The Official World Golf Ranking ushered in a new format this week, the culmination of a four-year-long process to reimagine an adequate but flawed system.
This is no small tweak. The rules of how points are awarded have changed significantly, and the impact of this revamped ranking could be the core defender of LIV Golf’s challenge to the game’s ecosystem.
The start of this complicated equation begins with the OWGR, golf’s universally recognized ranking system since the week before the 1986 Masters. It was created, ironically, because players started splitting time between Europe and the U.S, a factor which did not jibe with the Open Championship’s qualifying system. The R&A used to award spots strictly by a player’s standing on each respective tour, so some who split their time were failing to qualify despite being accomplished players.
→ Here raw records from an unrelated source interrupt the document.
Relaxed structures from a DFT study of these cases:
- HfCl4 adsorbed on a full inhibitor layer of 1,3-dimethylimidazol-2-ylidene (bound by IMe → C5H7N2* + ½ H2; 3.4 per nm²) on bare W(110)
- the reaction HfCl4 → HfCl3* + Cl* at a full inhibitor layer of 1,3-dimethylimidazol-2-ylidene (bound by IMe → C5H7N2* + ½ H2; 3.4 per nm²) on bare W(110)
- HfCl4 adsorbed on a full inhibitor layer of 1,3-dimethylimidazol-2-ylidene (bound by IMe → C5H7N2* + ½ H2; 3.4 per nm²), less one molecule per cell, on bare W(110)
- the reaction HfCl4 → HfCl3* + Cl* at a full inhibitor layer of 1,3-dimethylimidazol-2-ylidene (bound by IMe → C5H7N2* + ½ H2; 3.4 per nm²), less one molecule per cell, on bare W(110)

They can include metastable forms and reference structures, such as a clean host or a free molecule. Learned potentials proposed many of the starting structures, and made any amorphous part.

A slab (C20H28N8W84), relaxed in r2SCAN+rVV10 with the first 42 atoms held:
140
Lattice="12.9382 0 0 -5.9863 11.47 0 0 0 25" pbc="T T F"
W 3.862 0.273 6
W 11.586 0.819 6
W 6.373 1.365 6
W 1.159 1.912 6
W 8.883 2.458 6
W 3.669 3.004 6
W -1.545 3.55 6
W 6.179 4.096 6
W 0.965 4.643 6
W 8.69 5.189 6
W 3.476 5.735 6
W -1.738 6.281 6
W 5.986 6.827 6
W 0.772 7.374 6
W 8.497 7.92 6
W 3.283 8.466 6
W -1.931 9.012 6
W 5.793 9.558 6
W 0.579 10.104 6
W -4.635 10.651 6
W 3.09 11.197 6
W 0 0 8.235
W 7.724 0.546 8.235
W 2.51 1.092 8.235
W 10.235 1.639 8.235
W 5.021 2.185 8.235
W -0.193 2.731 8.235
W 7.531 3.277 8.235
W 2.317 3.823 8.235
W 10.042 4.37 8.235
W 4.828 4.916 8.235
W -0.386 5.462 8.235
W 7.338 6.008 8.235
W 2.124 6.554 8.235
W -3.09 7.101 8.235
W 4.635 7.647 8.235
W -0.579 8.193 8.235
W 7.145 8.739 8.235
W 1.931 9.285 8.235
W -3.283 9.832 8.235
W 4.441 10.378 8.235
W -0.772 10.924 8.235
W 1.173 1.916 10.429
W 3.468 5.743 10.45
W -1.733 6.284 10.447
W 5.782 9.567 10.437
W 3.87 0.267 10.488
W 11.595 0.829 10.467
W 6.369 1.363 10.488
W 8.891 2.452 10.456
W 3.675 3.01 10.49
W -1.543 3.559 10.477
W 6.18 4.097 10.486
W 0.974 4.631 10.467
W 8.681 5.184 10.48
W 5.983 6.831 10.489
W 0.76 7.356 10.476
W 8.494 7.925 10.485
W 3.282 8.466 10.467
W -1.938 9.01 10.485
W 0.588 10.097 10.465
W -4.633 10.652 10.487
W 3.087 11.205 10.476
W 7.749 0.501 12.615
W -0.212 2.718 12.632
W 2.302 3.855 12.629
W 10.01 4.345 12.565
W 2.112 6.547 12.607
W 4.638 7.681 12.626
W -0.583 8.136 12.596
W 1.935 9.273 12.629
W 4.457 10.377 12.604
W -5.965 11.461 12.594
W 2.518 1.151 12.705
W 10.261 1.617 12.682
W 5.085 2.173 12.691
W 7.524 3.239 12.691
W 4.831 4.956 12.728
W 7.38 6 12.684
W -3.106 7.102 12.662
W 7.158 8.78 12.732
W -0.756 10.897 12.686
W -0.401 5.443 12.762
W -3.223 9.832 12.754
C 11.624 2.426 14.581
C 6.378 2.728 14.643
C 8.738 6.533 14.611
H 10.633 1.876 14.718
H 5.449 2.06 14.71
H 7.808 5.87 14.676
C -2.15 10.384 14.673
H -1.011 10.453 14.73
C 2.809 1.148 14.844
C -1.033 4.92 14.772
C 5.4 4.986 14.808
C 7.767 8.792 14.799
H 0.502 0.066 15.011
H 1.341 3.411 14.978
H 5.173 7.807 15.023
H -1.252 7.689 15.145
H -0.646 1.828 15.209
H 7.09 2.139 15.227
H 9.433 5.933 15.203
N -1.478 3.71 15.277
H -2.323 9.48 15.27
N 6.074 3.933 15.387
H 2.948 4.036 15.431
H 3.593 7.056 15.405
N 8.431 7.727 15.372
N 3.347 0.049 15.451
H 5.889 10.832 15.524
C 2.13 3.373 15.744
H 0.376 7.229 15.66
C 4.626 7.164 15.745
C 6.946 10.931 15.787
N 2.593 2.016 15.887
N -1.096 5.75 15.878
N 5.268 5.881 15.851
C -0.684 7.133 15.905
N 7.587 9.648 15.869
C -1.798 3.802 16.613
H 1.71 3.724 16.689
C 6.379 4.183 16.701
H 4.653 7.662 16.715
C 8.648 7.916 16.712
H -5.879 11.446 16.742
C 3.502 0.235 16.803
H -0.89 7.541 16.896
C -1.557 5.078 16.992
C 5.882 5.414 16.992
C 8.125 9.131 17.026
C 3.023 1.473 17.084
H 10.773 2.955 17.167
H 6.913 3.474 17.309
H 9.132 7.171 17.321
H -2.061 10.948 17.44
H -1.668 5.566 17.945
H 5.915 5.992 17.899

Agent Mark McCormack, who had individually published his own rankings from 1968 to 1985, was appointed chairman, and the organization he founded, IMG, owned the OWGR until 2004. That’s when Alastair Johnston, IMG’s new CEO, recognized a conflict between his agency that represented players and what the OWGR had become – an ever-more-valuable ranking that served as a gatekeeper to major championships and sponsorship dollars.
It was then that golf’s major stakeholders came together to form OWGR Limited, a company with an office in the DP World Tour Building at Wentworth in London. With former R&A CEO Peter Dawson currently serving as chairman, the seven member entities contribute financially to the company’s operations while also serving on its board. That board includes the organizations that run each major, the PGA Tour, DP World Tour and the International Federation of PGA Tours.
That is an important backdrop as all of this unfolds.
The OWGR has gone through many changes over the years, so this latest install is far from being the only one. It is poetic, however, that the OWGR made this announcement on Monday, one day before the PGA Tour won a TRO (temporary restraining order) hearing that excluded three LIV players from participating in the FedEx Cup. The timing was awkward but coincidental, since this week’s install date was set more than a year ago. While the PGA Tour and LIV are now mired in an antitrust case that is likely to overlap with at least a few, and perhaps a handful of major championships being contested in the coming years, the thread being pulled on this ugly sweater seems to end with LIV’s desperate need for OWGR points.